It is also possible to implement the present invention by processing to supply a program that implements one or more functions of the above-described embodiments to a system or an apparatus via a network or a storage medium and to cause one or more processors in a computer of the system or the apparatus to read and execute the program. Further, it is also possible to implement the present invention by a circuit (for example, ASIC) that implements one or more functions.

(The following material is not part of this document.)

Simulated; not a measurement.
{"material": "amorphous SiO₂/largely crystalline HfO₂ with an oxide layer of 75% Sr and 25% B", "family": "dipole layers between amorphous silica and largely crystalline hafnia", "design": {"dopant": "B", "codopant": "Sr", "share": 75}, "added_cations_1e14_per_cm2": {"B": 1.81, "Sr": 5.44}, "method": "Learned potentials made this structure. NEP89 quenched the two films, and PET-MAD relaxed them, and then, with every mass set to 25 u, melted the middle of the stack at 5000 K, held it at 3200 K for 4.5 ps, cooled it to 1400 K in 9 ps and then to 100 K, and relaxed it. r²SCAN at 500 eV (PAW, Γ point, dipole correction) then relaxed it for up to 12 steps, towards 0.12 eV/Å. Atoms tagged 0 stayed where the potentials put them, and those tagged 2 moved as one body. The undoped stacks' and crystalline oxides' values were calculated beforehand in the DFT code, with the same PAW files. A threshold shift is the vacuum step of a blank, which is the same stack with a layer of HfO₂, less this stack's.", "check_against_measurements": "This method missed its check: for six elements, differences between mean shifts were 0.32 V off, where 0.25 was allowed and predicting no change gives 0.44. That supports a large change's direction, and not its size. The other quantities are unchecked. No measured shift was compared for B. Measured with Sr alone, in other stacks: the most negative of five caps of unknown dose (Kirsch et al., Applied Physics Letters, 2008), whose shifts were 0.25 to 0.6 V in size (Sivasubramani et al., VLSI Symposium 2007).", "limits": "There is no silicon channel, gate metal or fixed charge, and the layer was put at the interface by hand. The potentials have no explicit long-range electrostatics. PET-MAD's energies favour large dipoles more than r²SCAN's do, so it probably exaggerates differences between layers. The slab's free faces can set its gap. The melt's height is fixed by an assumed volume for each oxide, which the added thickness mostly repeats.", "note": "This is one small glass. Its step scatters from glass to glass by 0.6 to 1.2 V, depending on the layer, so only the mean of many is a prediction. A state's shares are as the DFT code divides it among the atoms, and another division would give other shares.", "zero_of_the_shifts": "The blank only adds HfO₂ to HfO₂, which should shift nothing, yet its vacuum step lies 0.26 ± 0.05 V from that of the stack with no layer, for an unknown cause. So the zero of these shifts is unsure by about that much, and those from the blank were mostly more negative than the measured ones.", "threshold_shift_of_all_cells_V": {"mean": -0.932, "standard_error": 0.089, "cells": 127, "mean_from_the_stack_with_no_layer": -0.661}, "r2SCAN": {"vacuum_step_hafnia_less_silica_eV": -1.082, "slab_gap_eV": 3.657, "highest_filled_state_shares": {"Si": 0.04, "O": 0.94, "Hf": 0.0, "Sr": 0.02, "B": 0.0}, "lowest_empty_state_shares": {"Si": 0.0, "O": 0.4, "Hf": 0.56, "Sr": 0.01, "B": 0.02}, "threshold_shift_V": -0.444, "largest_force_left_eV_per_angstrom": 0.184, "dopants": {"B": {"effective_coordination_number": 2.96, "oxygen_bond_angstrom": 1.372, "share_of_its_oxygens_on_Si": 0.0, "share_of_its_oxygens_on_Hf": 0.83}, "Sr": {"effective_coordination_number": 5.52, "oxygen_bond_angstrom": 2.557, "share_of_its_oxygens_on_Si": 0.59, "share_of_its_oxygens_on_Hf": 0.56}}, "Si_O_Si_bridges": 42, "oxygens_on_one_Si": 12, "O_O_bonds": 0}, "structure_from_the_learned_potentials": {"cell_angstrom": [10.5, 10.5, 29.0], "elements": "Si Si O O Si O Si O Si Si O O O O O O Si O O Si O O Si O O O O O Si O O O O Si O O Si Si O O Si O Si Si O O Si Si O O O O O O Si O O O O O O O Si O O Si O Si Si O O Si O O O Hf Hf O Hf Hf O Hf Hf O O O O O O Hf O O O O O O O O O Hf Hf O O O Hf Hf O O O Hf O O O O Hf O Hf O O Hf Hf O Hf Hf Hf Hf O O O O O Hf O Hf O O O O O Hf O O O Hf O O O Sr Sr Sr B O O O Sr Sr O O O B Sr", "tags": "10101111000111100010000110110000000110011110001110101001110001100001000111221222111212212211122122212112111212222121112212112121112222112121112211111111111111111", "positions_angstrom": [[0.749, 0.959, 12.574], [3.743, 7.962, 6.212], [10.409, 10.049, 12.723], [6.683, 7.696, 8.107], [9.435, 4.76, 10.864], [1.184, 7.753, 9.58], [6.324, 0.222, 12.108], [2.723, 5.61, 9.314], [7.82, 4.75, 7.265], [2.595, 2.684, 7.542], [5.491, 1.182, 6.379], [0.9, 8.888, 15.539], [5.024, 10.327, 13.116], [3.296, 8.965, 14.346], [4.127, 1.452, 10.533], [7.615, 5.301, 8.784], [2.109, 6.927, 8.522], [10.08, 1.79, 8.378], [6.303, 6.44, 10.607], [6.416, 6.373, 8.992], [4.412, 10.348, 8.341], [3.906, 3.559, 7.861], [4.159, 0.345, 6.804], [6.562, 1.773, 12.356], [7.702, 9.909, 12.53], [9.396, 4.462, 7.102], [2.368, 0.636, 12.988], [5.974, 10.147, 10.624], [6.806, 7.455, 6.496], [1.114, 6.364, 7.39], [6.284, 1.548, 8.875], [2.072, 2.208, 8.978], [2.573, 7.153, 5.36], [4.028, 4.717, 8.982], [5.128, 5.672, 8.329], [10.38, 3.679, 10.063], [10.028, 7.708, 9.608], [6.64, 1.864, 7.31], [7.368, 5.939, 6.24], [3.85, 0.97, 15.192], [2.461, 8.499, 15.708], [9.854, 4.844, 12.402], [9.114, 9.165, 12.304], [9.496, 8.738, 6.568], [3.752, 9.564, 5.912], [1.523, 3.654, 6.868], [8.017, 7.577, 14.661], [0.546, 2.254, 9.618], [4.903, 4.264, 10.363], [0.493, 5.216, 5.172], [5.939, 4.737, 12.687], [6.892, 3.44, 7.032], [0.196, 2.055, 13.582], [9.544, 8.254, 8.129], [1.056, 6.641, 5.798], [9.645, 6.199, 10.078], [9.406, 8.654, 10.785], [0.652, 1.354, 10.979], [3.296, 7.754, 7.777], [2.926, 1.389, 6.651], [8.011, 1.134, 6.912], [9.054, 7.896, 13.381], [3.599, 0.028, 13.877], [10.473, 7.84, 5.615], [5.292, 7.533, 5.88], [9.605, 1.288, 6.884], [10.063, 10.273, 6.502], [5.113, 0.652, 9.618], [0.107, 3.94, 6.164], [7.954, 8.522, 6.025], [10.096, 2.412, 5.776], [6.313, 4.866, 11.157], [2.851, 6.914, 15.831], [0.569, 5.628, 16.003], [1.949, 4.005, 22.011], [8.668, 0.504, 23.393], [7.927, 1.753, 17.244], [4.667, 7.51, 21.817], [3.422, 0.506, 23.402], [6.082, 2.256, 22.292], [8.304, 8.631, 15.883], [2.176, 5.526, 17.356], [1.929, 9.148, 18.636], [9.919, 4.008, 21.806], [0.686, 2.255, 20.195], [9.918, 0.507, 21.81], [4.718, 2.259, 23.768], [6.165, 9.44, 20.143], [4.667, 0.51, 21.814], [0.835, 5.756, 22.292], [5.942, 0.632, 17.802], [3.102, 9.307, 16.947], [9.32, 0.88, 16.004], [9.916, 7.507, 21.807], [1.948, 7.508, 22.012], [8.946, 3.404, 16.312], [9.966, 2.259, 23.766], [7.526, 9.257, 23.816], [7.525, 5.752, 23.821], [9.826, 9.609, 16.712], [6.082, 9.256, 22.294], [3.512, 9.566, 19.681], [4.743, 3.728, 14.974], [2.275, 2.256, 23.828], [9.741, 7.325, 19.657], [10.01, 0.687, 19.621], [5.713, 7.934, 18.412], [2.276, 9.257, 23.827], [0.034, 8.011, 17.97], [3.42, 7.506, 23.404], [7.197, 0.506, 22.001], [4.668, 4.013, 21.817], [1.947, 0.506, 22.014], [2.507, 7.19, 18.701], [0.835, 2.256, 22.296], [5.977, 2.186, 20.232], [9.324, 5.234, 16.756], [5.781, 5.704, 20.169], [9.967, 9.252, 23.767], [8.671, 7.502, 23.393], [10.176, 3.981, 19.663], [7.524, 2.254, 23.815], [4.892, 0.61, 19.518], [4.367, 7.055, 19.6], [0.834, 9.255, 22.295], [4.956, 2.307, 16.495], [7.198, 4.006, 22.002], [0.435, 9.259, 20.172], [8.927, 2.446, 19.005], [0.77, 0.264, 18.01], [7.194, 7.504, 22.009], [3.42, 4.006, 23.403], [9.966, 5.753, 23.764], [8.67, 4.003, 23.391], [0.525, 5.801, 20.237], [3.866, 5.206, 18.587], [4.717, 5.757, 23.778], [6.644, 1.718, 15.645], [2.274, 5.757, 23.823], [5.23, 3.85, 19.334], [0.79, 4.194, 18.038], [8.985, 5.546, 18.726], [4.719, 9.259, 23.773], [6.08, 5.754, 22.3], [4.028, 2.241, 18.514], [6.272, 3.443, 17.696], [2.808, 4.65, 13.908], [0.649, 6.204, 13.711], [8.162, 3.055, 13.594], [0.807, 2.318, 15.956], [6.677, 8.486, 19.284], [7.936, 8.051, 19.369], [7.832, 4.247, 10.987], [8.436, 6.092, 15.181], [5.783, 9.452, 16.06], [4.7, 6.355, 13.873], [2.834, 3.889, 16.242], [8.653, 10.483, 18.281], [6.458, 7.733, 14.404], [3.418, 4.112, 14.985], [4.277, 2.798, 12.363]]}, "structure_after_r2SCAN": {"cell_angstrom": [10.5, 10.5, 29.0], "elements": "Si Si O O Si O Si O Si Si O O O O O O Si O O Si O O Si O O O O O Si O O O O Si O O Si Si O O Si O Si Si O O Si Si O O O O O O Si O O O O O O O Si O O Si O Si Si O O Si O O O Hf Hf O Hf Hf O Hf Hf O O O O O O Hf O O O O O O O O O Hf Hf O O O Hf Hf O O O Hf O O O O Hf O Hf O O Hf Hf O Hf Hf Hf Hf O O O O O Hf O Hf O O O O O Hf O O O Hf O O O Sr Sr Sr B O O O Sr Sr O O O B Sr", "tags": "10101111000111100010000110110000000110011110001110101001110001100001000111221222111212212211122122212112111212222121112212112121112222112121112211111111111111111", "positions_angstrom": [[0.726, 0.868, 12.495], [3.743, 7.962, 6.212], [10.365, 9.979, 12.666], [6.683, 7.696, 8.107], [9.483, 4.727, 10.838], [1.192, 7.763, 9.569], [6.312, 0.123, 12.02], [2.741, 5.632, 9.344], [7.82, 4.75, 7.265], [2.595, 2.684, 7.542], [5.491, 1.182, 6.379], [0.754, 8.858, 15.225], [4.985, 10.108, 12.923], [3.185, 8.789, 14.075], [4.134, 1.381, 10.534], [7.615, 5.301, 8.784], [2.109, 6.927, 8.522], [10.08, 1.79, 8.378], [6.288, 6.385, 10.619], [6.416, 6.373, 8.992], [4.412, 10.348, 8.341], [3.906, 3.559, 7.861], [4.159, 0.345, 6.804], [6.511, 1.675, 12.27], [7.679, 9.831, 12.474], [9.396, 4.462, 7.102], [2.341, 0.505, 12.808], [6.005, 10.066, 10.518], [6.806, 7.455, 6.496], [1.114, 6.364, 7.39], [6.284, 1.548, 8.875], [2.072, 2.208, 8.978], [2.573, 7.153, 5.36], [4.028, 4.717, 8.982], [5.128, 5.672, 8.329], [10.444, 3.674, 10.035], [10.033, 7.683, 9.587], [6.64, 1.864, 7.31], [7.368, 5.939, 6.24], [3.85, 0.747, 14.988], [2.284, 8.396, 15.425], [9.859, 4.784, 12.374], [9.086, 9.085, 12.248], [9.496, 8.738, 6.568], [3.752, 9.564, 5.912], [1.523, 3.654, 6.868], [7.839, 7.371, 14.396], [0.552, 2.229, 9.606], [4.92, 4.226, 10.327], [0.493, 5.216, 5.172], [5.986, 4.668, 12.631], [6.892, 3.44, 7.032], [0.245, 1.99, 13.505], [9.544, 8.254, 8.129], [1.056, 6.641, 5.798], [9.68, 6.165, 10.045], [9.371, 8.627, 10.719], [0.59, 1.271, 10.91], [3.296, 7.754, 7.777], [2.926, 1.389, 6.651], [8.011, 1.134, 6.912], [8.985, 7.762, 13.242], [3.558, -0.141, 13.659], [10.473, 7.84, 5.615], [5.292, 7.533, 5.88], [9.605, 1.288, 6.884], [10.063, 10.273, 6.502], [5.13, 0.626, 9.601], [0.107, 3.94, 6.164], [7.954, 8.522, 6.025], [10.096, 2.412, 5.776], [6.371, 4.756, 11.108], [2.454, 6.806, 15.604], [0.095, 5.615, 16.104], [1.904, 3.814, 21.695], [8.623, 0.313, 23.077], [7.87, 1.523, 16.973], [4.622, 7.319, 21.502], [3.377, 0.315, 23.087], [6.038, 2.064, 21.977], [8.153, 8.298, 15.722], [1.933, 5.432, 17.176], [1.874, 9.03, 18.367], [9.874, 3.817, 21.491], [0.636, 2.03, 19.912], [9.873, 0.316, 21.495], [4.673, 2.068, 23.453], [6.12, 9.237, 19.811], [4.622, 0.319, 21.499], [0.79, 5.565, 21.977], [5.931, 0.438, 17.47], [2.994, 9.166, 16.647], [9.213, 0.654, 15.731], [9.871, 7.316, 21.492], [1.903, 7.317, 21.697], [8.878, 3.208, 16.063], [9.921, 2.068, 23.451], [7.481, 9.066, 23.501], [7.48, 5.561, 23.506], [9.68, 9.381, 16.453], [6.037, 9.065, 21.979], [3.459, 9.481, 19.379], [4.467, 3.526, 14.822], [2.23, 2.065, 23.512], [9.707, 7.128, 19.359], [9.94, 0.494, 19.334], [5.664, 7.724, 18.093], [2.231, 9.066, 23.512], [0.016, 7.886, 17.717], [3.375, 7.315, 23.089], [7.152, 0.315, 21.685], [4.623, 3.822, 21.501], [1.902, 0.315, 21.699], [2.462, 7.089, 18.476], [0.79, 2.065, 21.98], [5.91, 2.026, 19.913], [8.818, 5.069, 16.514], [5.728, 5.512, 19.849], [9.922, 9.061, 23.451], [8.626, 7.312, 23.078], [10.17, 3.768, 19.346], [7.479, 2.063, 23.5], [4.871, 0.444, 19.202], [4.307, 6.861, 19.303], [0.789, 9.064, 21.98], [4.957, 2.111, 16.186], [7.153, 3.815, 21.687], [0.395, 9.085, 19.891], [8.908, 2.246, 18.679], [0.674, 0.108, 17.719], [7.149, 7.313, 21.693], [3.375, 3.815, 23.088], [9.921, 5.562, 23.448], [8.626, 3.812, 23.076], [0.52, 5.617, 19.891], [3.755, 5.056, 18.295], [4.672, 5.566, 23.463], [6.64, 1.648, 15.331], [2.229, 5.566, 23.508], [5.136, 3.694, 19.009], [0.913, 3.83, 17.85], [8.902, 5.319, 18.518], [4.674, 9.068, 23.458], [6.035, 5.563, 21.984], [3.99, 2.052, 18.146], [6.238, 3.342, 17.408], [3.017, 4.9, 13.494], [0.678, 6.015, 13.816], [8.16, 2.963, 13.492], [0.758, 2.132, 15.919], [6.638, 8.279, 18.961], [7.894, 7.84, 19.037], [7.883, 4.17, 10.902], [8.09, 5.822, 14.817], [5.582, 9.109, 15.872], [4.624, 6.691, 12.82], [2.41, 4.126, 15.698], [8.564, 10.268, 18.028], [6.308, 7.637, 14.056], [3.305, 4.244, 14.65], [4.284, 2.774, 12.342]]}, "run_times": ["melt and quench of 2 cells with the learned potential PET-MAD, 64 runs (161 atoms): 2,542 to 6,473 s each on 4 vCPUs (AMD EPYC, Intel Xeon).", "r²SCAN relaxation, 127 runs (161 atoms): 115 to 875 s each on 16 vCPUs (AMD EPYC, Intel Xeon).", "HSE06 single point, 4 runs (161 atoms): 391 to 465 s each on 16 vCPUs (AMD EPYC)."]}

Embodiment(s) of the present invention can also be realized by a computer of a system or apparatus that reads out and executes computer executable instructions (e.g., one or more programs) recorded on a storage medium (which may also be referred to more fully as a ‘non-transitory computer-readable storage medium’) to perform the functions of one or more of the above-described embodiment(s) and/or that includes one or more circuits (e.g., application specific integrated circuit (ASIC)) for performing the functions of one or more of the above-described embodiment(s), and by a method performed by the computer of the system or apparatus by, for example, reading out and executing the computer executable instructions from the storage medium to perform the functions of one or more of the above-described embodiment(s) and/or controlling the one or more circuits to perform the functions of one or more of the above-described embodiment(s). The computer may comprise one or more processors (e.g., central processing unit (CPU), micro processing unit (MPU)) and may include a network of separate computers or separate processors to read out and execute the computer executable instructions. The computer executable instructions may be provided to the computer, for example, from a network or the storage medium. The storage medium may include, for example, one or more of a hard disk, a random-access memory (RAM), a read only memory (ROM), a storage of distributed computing systems, an optical disk (such as a compact disc (CD), digital versatile disc (DVD), or Blu-ray Disc (BD)™), a flash memory device, a memory card, and the like.

As above, the present invention is explained with reference to the embodiments, but it is needless to say that the present invention is not limited to the above-described embodiments. The scope of the following claims is to be accorded the broadest interpretation so as to encompass all such modifications and equivalent structures and functions.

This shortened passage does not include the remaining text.